In Miami Beach, the mayor shut down a cinema for playing Palestinian-Israeli Oscar-winning film No Other Land.

However, all is not bleak, and resistance is oppression's shadow.

 

Mahmoud and students across the US resist
 

"The government's response to pro-Palestine action is a sign of weakness, not strength," Farida said. "It shows that the state recognizes this movement's potential to radicalize broader segments of the population and challenge the political status quo. Young people refusing intimidation and organizing despite repression signals a deeper crisis for those in power—one they are scrambling to contain."

During the Wednesday court hearing, thousands staged a sit-in outside the courthouse in NYC. Simultaneously, youth activists gathered outside the ICE detention facility, chanting for Khalil's release.
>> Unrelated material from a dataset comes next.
Computed values

DD-r²SCAN gives germanium on the nitrogen site in β-silicon nitride (P6<sub>3</sub>/m) (on the N site with 3 Si neighbours at a mean 1.73 Å, net spin 1 μB at charge 0 and 0 μB at charge -1, in a metastable form at charge -1) (remark: one charge is never the lowest (negative U); such values missed their lab check) a relaxation energy in charge state 0, from the equilibrium geometry of charge state -1 of 0.74 eV, a Huang–Rhys factor on the q = 0 potential energy surface, starting from the q = -1 structure of 8.9, an effective phonon energy at charge 0, 0/-1 configuration coordinate of 72 meV, a relaxation energy in charge state -1, from the equilibrium geometry of charge state 0 of 0.75 eV, a Huang–Rhys factor on the q = -1 potential energy surface, starting from the q = 0 structure of 8.9 and an effective phonon energy at charge -1, 0/-1 configuration coordinate of 73 meV. DD-r²SCAN gives a vacancy of O in α-quartz SiO2 (P3221) (net spin 1 μB at charge +1 and 0 μB at charge 0, in a metastable form at charge 0) (remark: one charge is never the lowest (negative U); such values missed their lab check) a relaxation energy in charge state +1, from the equilibrium geometry of charge state 0 of 1.61 eV, a Huang–Rhys factor on the q = +1 potential energy surface, starting from the q = 0 structure of 32, an effective phonon energy at charge +1, +1/0 configuration coordinate of 43 meV, a relaxation energy in charge state 0, from the equilibrium geometry of charge state +1 of 1.59 eV, a Huang–Rhys factor on the q = 0 potential energy surface, starting from the q = +1 structure of 31 and an effective phonon energy at charge 0, +1/0 configuration coordinate of 45 meV. HISS predicts that iridium in an interstitial position in sapphire (alumina) (net spin 0 μB at charge +3 and 1 μB at charge +2, in a metastable form at charge +2) (remark: the same atoms are lower as another defect; such values missed their lab check) has a relaxation energy in charge state +3, from the equilibrium geometry of charge state +2 of 1.99 eV, a Huang–Rhys factor on the q = +3 potential energy surface, starting from the q = +2 structure of 29, an effective phonon energy at charge +3, +3/+2 configuration coordinate of 63 meV, a relaxation energy in charge state +2, from the equilibrium geometry of charge state +3 of 1.97 eV, a Huang–Rhys factor on the q = +2 potential energy surface, starting from the q = +3 structure of 32 and an effective phonon energy at charge +2, +3/+2 configuration coordinate of 56 meV. HSE06 predicts that selenium on the oxygen site in baddeleyite-type hafnium oxide (on the O site with 3 Hf neighbours at a mean 2.08 Å, net spin 0 μB at charge 0 and 1 μB at charge -1) (remark: from an extrapolated curve; such values missed their lab check) has a relaxation energy in charge state -1, from the equilibrium geometry of charge state 0 of 0.71 eV and a Huang–Rhys factor on the q = -1 potential energy surface, starting from the q = 0 structure of 20. DD-r²SCAN predicts that interstitial Pt in 4H-SiC (P63mc) (net spin 1 μB at charge -1 and 0 μB at charge -2) (remark: such values missed their lab check) has a relaxation energy in charge state -1, from the equilibrium geometry of charge state -2 of 0.57 eV, a Huang–Rhys factor on the q = -1 potential energy surface, starting from the q = -2 structure of 12, an effective phonon energy at charge -1, -1/-2 configuration coordinate of 43 meV, a relaxation energy in charge state -2, from the equilibrium geometry of charge state -1 of 0.51 eV, a Huang–Rhys factor on the q = -2 potential energy surface, starting from the q = -1 structure of 10 and an effective phonon energy at charge -2, -1/-2 configuration coordinate of 45 meV. DD-r²SCAN predicts that carbon in an interstitial position in β-gallium oxide (net spin 0 μB at charge +2 and 1 μB at charge +1) (remark: one charge is never the lowest (negative U); such values missed their lab check) has a relaxation energy in charge state +2, from the equilibrium geometry of charge state +1 of 1.55 eV, a Huang–Rhys factor on the q = +2 potential energy surface, starting from the q = +1 structure of 33, an effective phonon energy at charge +2, +2/+1 configuration coordinate of 43 meV and an effective phonon energy at charge +1, +2/+1 configuration coordinate of 44 meV. DD-r²SCAN predicts that antimony on the gallium site in IGZO (P2/m) (with its cations ordered, net spin 1 μB at charge +1 and 0 μB at charge 0) (remark: one charge is never the lowest (negative U); such values missed their lab check) has a relaxation energy in charge state +1, from the equilibrium geometry of charge state 0 of 1.22 eV, a Huang–Rhys factor on the q = +1 potential energy surface, starting from the q = 0 structure of 39, an effective phonon energy at charge +1, +1/0 configuration coordinate of 27 meV, a relaxation energy in charge state 0, from the equilibrium geometry of charge state +1 of 1.01 eV, a Huang–Rhys factor on the q = 0 potential energy surface, starting from the q = +1 structure of 32 and an effective phonon energy at charge 0, +1/0 configuration coordinate of 27 meV. HSE06 gives Li on Ga's site next to a vacancy of N in wurtzite GaN (P63mc) (net spin 1 μB at charge 0 and 0 μB at charge -1, in a metastable form at charge -1) (remark: one charge is never the lowest (negative U); such values missed their lab check) a relaxation energy in charge state 0, from the equilibrium geometry of charge state -1 of 0.89 eV, a Huang–Rhys factor on the q = 0 potential energy surface, starting from the q = -1 structure of 37, an effective phonon energy at charge 0, 0/-1 configuration coordinate of 21 meV, a relaxation energy in charge state -1, from the equilibrium geometry of charge state 0 of 1.02 eV, a Huang–Rhys factor on the q = -1 potential energy surface, starting from the q = 0 structure of 37 and an effective phonon energy at charge -1, 0/-1 configuration coordinate of 25 meV. HISS gives Rh on Si's site in diamond cubic Si (Fd-3m) (net spin 1 μB at charge 0 and 0 μB at charge -1) (remark: such values missed their lab check) a relaxation energy in charge state 0, from the equilibrium geometry of charge state -1 of 0.21 eV, a Huang–Rhys factor on the q = 0 potential energy surface, starting from the q = -1 structure of 11, an effective phonon energy at charge 0, 0/-1 configuration coordinate of 18 meV, a relaxation energy in charge state -1, from the equilibrium geometry of charge state 0 of 0.20 eV, a Huang–Rhys factor on the q = -1 potential energy surface, starting from the q = 0 structure of 11 and an effective phonon energy at charge -1, 0/-1 configuration coordinate of 19 meV. r2SCAN gives a vacancy on the aluminum sublattice in wurtzite aluminum nitride (P6<sub>3</sub>mc) (net spin 3 μB at charge 0 and 2 μB at charge -1) (remark: such values missed their lab check) a relaxation energy in charge state 0, from the equilibrium geometry of charge state -1 of 0.52 eV, a Huang–Rhys factor on the q = 0 potential energy surface, starting from the q = -1 structure of 7.5, an effective phonon energy at charge 0, 0/-1 configuration coordinate of 56 meV, a relaxation energy in charge state -1, from the equilibrium geometry of charge state 0 of 0.46 eV, a Huang–Rhys factor on the q = -1 potential energy surface, starting from the q = 0 structure of 6.2 and an effective phonon energy at charge -1, 0/-1 configuration coordinate of 60 meV. HISS gives nickel on the silicon site in zinc-blende SiGe (an ordered alloy, net spin 1 μB at charge -1 and 2 μB at charge -2) (remark: the spin is unsure; such values missed their lab check) a relaxation energy in charge state -1, from the equilibrium geometry of charge state -2 of 0.10 eV, a Huang–Rhys factor on the q = -1 potential energy surface, starting from the q = -2 structure of 7.2, an effective phonon energy at charge -1, -1/-2 configuration coordinate of 14 meV, a relaxation energy in charge state -2, from the equilibrium geometry of charge state -1 of 0.13 eV, a Huang–Rhys factor on the q = -2 potential energy surface, starting from the q = -1 structure of 9.5 and an effective phonon energy at charge -2, -1/-2 configuration coordinate of 14 meV.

On Thursday, Jewish Voice for Peace activists and allies occupied Trump Tower, chanting against state fascism and demanding Khalil's freedom.

On the same day, Khalil and seven anonymous Columbia University and Barnard College students filed a lawsuit against the school and Congress, accusing them of handing over students' disciplinary records to the federal government.

During the intifada, the US House of Representatives Committee on Education and the Workforce subpoenaed Columbia for student records, an action it repeated in February.

The lawsuit, filed in Manhattan federal court, seeks to prevent Columbia from complying with House subpoenas and demands financial compensation for records already submitted.